The Drum One Beats and the One who Beats the Drum
There are three kinds of political theater. The one kind tends to produce some of the worst work, and the other kind tends to produce some of the best work. The third kind is the most insidious of all.
The first kind, the one that produces the worst work, is the kind of play that gets written or production that gets mounted because someone has adopted some political agenda or other, and they want to beat that drum for all they’re worth. This is the kind of play that gives political theater a bad name. This is the play that is all message and no art. In these plays, the character or characters that serve as the authorial mouthpiece are just that—all mouth, no heart, no brains, no sensibility. In these plays, the action is a carefully arranged demonstration of the authorial message—all precooked with a healthy dose of drumbeat, but with a few important ingredients, such as probability, necessity, and humanity unfortunately omitted. Think of early Brecht, of agitprop, of a great many contemporary political plays.

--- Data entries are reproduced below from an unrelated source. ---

crystal	symmetry	method	remark	result
a-SiBTaAlOxNy (Si:B:Ta:Al = 61:18:14:7, O:N = 60:40)	-	ML-r2SCAN+rVV10	a learned potential made the glass	density 3.62 g/cm³
amorphous HfSiO4 with a Ba3Ca overlayer	-	ML-r2SCAN meta-GGA	a learned potential made the glass; this method failed a lab check	effective work function 3.62 eV
HgS/Si0.46875Ge0.4375Sn0.09375 heterojunction, (001) orientation, at the in-plane lattice constant of GaAs	-	ML-HSE06 + spin-orbit coupling	this method failed a lab check	hole barrier from the first layer into the second -0.73 eV
C5H6AuClAs2O4	P2, no. 3	ML-r2SCAN+rVV10	-	mean electron effective mass 2.8 electron masses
Estimates, from a fitted model

Columns: ML-estimated highest phonon frequency [cm⁻¹]; ML-estimated energy of formation [eV/atom]; ML-estimated volume per atom [Å³]
SnCs3F7: 517 -2.96 21
As0.2Ge0.8: 288 0.01 22
CdSbS3: 343 -0.43 24
BiSc3F12: 583 -3.70 14.3
Y5As3: 225 -1.38 25
LiBr0.84Cl0.16: 208 -1.86 20
AuS2NCl4: 1142 -0.08 25
RbSbC2: 1563 0.22 29
InAsSe2O: 599 -0.72 23
YAuN2: 756 -0.74 14.6
K4LaO4 (P-1): 509 -2.08 21
Sn2Sr5N6: 618 -0.72 18.2
Cs0.98Ca0.02FeMn0.02Zn0.01S1.98: 420 -1.04 29
Cu3S3BrCl: 398 -0.41 20
Sn3AsO4F3: 842 -1.94 16.7
VLiOF4: 991 -2.84 12.2
AgCO: 1849 -0.33 13.6
YbLi3Br6: 273 -1.95 26
Pd4Cu7 (No. 156): 239 -0.12 13.0
BaHBrO: 2406 -2.26 21
Ca1.8Zn0.2GaMoS5.05: 422 -1.45 21
CrNdO2: 526 -2.73 13.7
Y2B5F21: 1039 -3.49 13.4
Sn2MgTe3: 169 -0.52 30
Fe2AgK (No. 131): 301 0.23 23
CuCaMg2S4: 382 -1.52 19.4
Cs2BaAs2S7: 460 -0.98 30
SrGaGeH: 1143 -0.48 19.6
Fe4Gd3LaO12 (No. 155): 663 -2.84 11.8
KErGeO4: 819 -2.80 15.2
NaCa2ReO6: 821 -2.52 12.4
PtMn3Li2O8: 646 -1.81 10.2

The second kind, one that often produces superb work, is the kind of play that gets written not because someone wants to beat a drum, but because they are interested in the people who do, and in the kind of conflicts that develop in the political realm. The best of this kind of writing is the classic rock-and-a-hard-place confrontation, when two ideologies are embodied in highly interesting, believable people and meet in circumstances where there is no easy way out, where something has got to give. Think of Sophocles’ Antigone, or Shaw’s Mrs. Warren’s Profession.

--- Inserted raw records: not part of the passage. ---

# Predictions of a model fitted to DFT for known or invented materials

GaKO$_6$Pb$_2$ [R3] by ML-r2SCAN+U shifted to the HSE06 gap => refractive index at 589 nm (across c) 2.3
# Output of a DFT surrogate

When yttrium scandium oxide (Y3Sc5O12) [Ia-3d, #230] is calculated with ML-HSE06+D3 (remark: without LO-TO splitting), the highest phonon wavenumber at q = 0 (without LO–TO splitting) is 774 1/cm.

When Ba6Ce4ZrAl4O22 [R-3m, #166] is calculated with ML-DFT (r2SCAN) (remark: without LO-TO splitting), the highest phonon wavenumber at q = 0 (without LO–TO splitting) is 811 1/cm.

We ran ML-DFT (r2SCAN) on Cd2C3O8 [P4332, #212] (remark: without LO-TO splitting) and found that its highest phonon wavenumber at q = 0 (without LO–TO splitting) is 1588 1/cm.

We ran ML-r2SCAN+U on KFe(SeO3)2 [R-3] (remark: without LO-TO splitting) and found that its highest phonon wavenumber at q = 0 (without LO–TO splitting) is 854 1/cm.

When intermetallic PdTl [P63/mmc, #194] is calculated with ML-DFT (r2SCAN) (remark: without LO-TO splitting), the highest phonon wavenumber at q = 0 (without LO–TO splitting) is 164 1/cm.

We ran ML-r2SCAN+U on Ba2VFe7As2O16 [Imma, #74] (remark: without LO-TO splitting) and found that its highest phonon wavenumber at q = 0 (without LO–TO splitting) is 766 1/cm.

When Y3Tl3Te2Se4 [P1] is calculated with ML-r2SCAN+rVV10 (remark: without LO-TO splitting), the highest phonon wavenumber at q = 0 (without LO–TO splitting) is 193 1/cm.

We ran ML-DFT (r2SCAN) on SrBi2ZrO6 [R3] (remark: without LO-TO splitting) and found that its highest phonon wavenumber at q = 0 (without LO–TO splitting) is 641 1/cm.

The third kind of political theater is the most insidious. It is the vast body of work that appears to have nothing political about it at all. This is the kind of play that seems to want to isolate itself from the wider world, that wants to look at human beings in a very interior, isolated kind of way, or that wants to operate from a framework that keeps social and political complexities firmly outside the frame. Any such matters function solely as plot devices and foils for character. Think of Noel Coward’s Private Lives; think of The Sound of Music.
If you’re going to do political theater, the second kind is what you want to do. Doing the first kind either makes you look stupid, if you haven’t done your homework, as so many people who do that sort of thing have not, or results in a first-rate, bang-up, high-voltage sermon preached to the choir where preachy is certainly the word of the day. The third kind is what happens when you try too hard to avoid doing something political, without quite realizing that we can no more tell stories about human beings without dealing with their political relationships than we can tell stories about frogs without dealing with the fact that they hop.

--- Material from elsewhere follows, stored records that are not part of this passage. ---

Estimates, from a fitted model

For each compound: ML-estimated Debye temperature [K]; ML-estimated atomic volume Ω [Å³]; ML-estimated melting point [K]
Al2Rh: 470, 14.73, 1669
ZrNbCrN<sub>3</sub>: 600, 10.54, 2237
Gd3Nb3Cd2Te2Se12: 200, 25.4, 1357
CaCo<sub>1.85</sub>Fe<sub>0.15</sub>P<sub>2</sub> [#139]: 410, 14.37, 1534
Ta0.71Ru0.29: 330, 16.56, 2508
BaCo<sub>2</sub>Sb<sub>2</sub>: 250, 22.9, 1384
TiPdAs: 300, 15.43, 1623
NaSr<sub>3</sub>Mn<sub>7</sub>As<sub>7</sub>: 260, 22.6, 1554
Rb<sub>2</sub>BaSiSe<sub>2</sub>S<sub>2</sub>: 180, 30.7, 1181
Lu<sub>2</sub>H<sub>6</sub>C<sub>3</sub>N<sub>8</sub>: 330, 10.86, 969
CrZnAs: 290, 16.04, 1213
Lu2Be12FeB4Ir6: 440, 10.62, 1901
Ge<sub>5</sub>Fe<sub>3</sub>Rh<sub>2</sub>: 350, 13.97, 1234
Na<sub>3</sub>GdSb<sub>2</sub>: 230, 27.9, 1236
Ta1.03Te0.03S1.97: 240, 19.64, 1648
LaCu<sub>0.4</sub>Te<sub>1.9</sub>S<sub>0.1</sub>: 210, 29.5, 1527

The essence of politics is power. Power relationships are fundamental to human beings. Theater exists to show human fundamentals in action. Trying to portray human beings without portraying the power relationships that exist between them, and the ways human beings respond to those relationships, is like trying to portray human beings without dealing with how they love and hate. There are two ways to try to dodge the issue; one is to pretend that the issue doesn’t exist; the other is to pretend that it’s the superficial political issues that matter, not the fundamental human behavior. The one way to do what must be done is to recognize the fundamental politics involved in your story and and be honest with it.